EXTRACT
((
Walking home from school in Canada

Walking home from school in Canada

MAN. Summer time. I remember when we moved here to southern Indiana from Mississauga, Canada. Now that place was NOT fit for any self respecting Latino born in the confines of California, more specifically San Mateo. I remember Canada being bitterly cold and having snow up to my waist (I was in 3rd grade there at the time). It was horrid to navigate the wastes of the seemingly endless lots covered in snow 2 or 3 feet in depth. Coming from California I had been out to the desert on many occasions and had loved that place. The hot dry heat, the powerful sun burning through clothes to fire the skin. And the nights, so cool and crisp was the air at night that you could look up and actually see galaxies with binoculars. The sky filled with a symphony of lights typically beyond our vision, blotted from the periphery by the gaudy bright lights of the city. Well, it was gaudy in LA. Unhindered and visible in more glory than the panarama of the grand canyon.
Once we moved to Indiana my mom decided that in order for us to fit in we needed a place in the sticks, some cows, a few chickens a pig or 8 and other assorted livestock. As interesting as those creatures can be they can be a whole lot like work. I dont mind work, but I like to be sitting down when I do it (single click … double click if the going gets tough). However as upsetting as all of that was I did manage to fall in love with summer time here. A time when the muggy wind works to separate your shirt from your chest and the whip-poor-wills and turtle doves coo in locust trees on the edge of the wood. A place where I remember lying on the side of a grass hill drying off from a swim in a creek we dammed up before heading up the trail on my horse to make it back for supper. Evenings in the still nights of early June capturing hapless fireflies in kerr mason jars with holes poked into their sealed lids to keep our “lanterns” alive and shining into the night. Those days are gone and although they will never return exactly as they were (taxes have ruined the moment) I labor to spend moments about town and in the countryside with the top down on my convertible straining to catch that unmistakeable call from the turtle dove or the image of children filling jars with lightning bugs. These trips into the wild consume my time and I neglect the posting of further content to my blog. I feel like I have let my public down. Fortunately, I only have had 7 hits on this site today so I guess my public is rather small, sadly.
))
EXERCISE INSTRUCTIONS
According to the extract above, what grade was the writer in while living in Canada?

DATA
((
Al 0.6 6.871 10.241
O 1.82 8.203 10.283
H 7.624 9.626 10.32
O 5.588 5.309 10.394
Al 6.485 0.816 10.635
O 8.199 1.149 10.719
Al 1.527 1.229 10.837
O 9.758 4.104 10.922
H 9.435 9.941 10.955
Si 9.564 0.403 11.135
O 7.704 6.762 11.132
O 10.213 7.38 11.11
))
TASK RESPONSE
3rd grade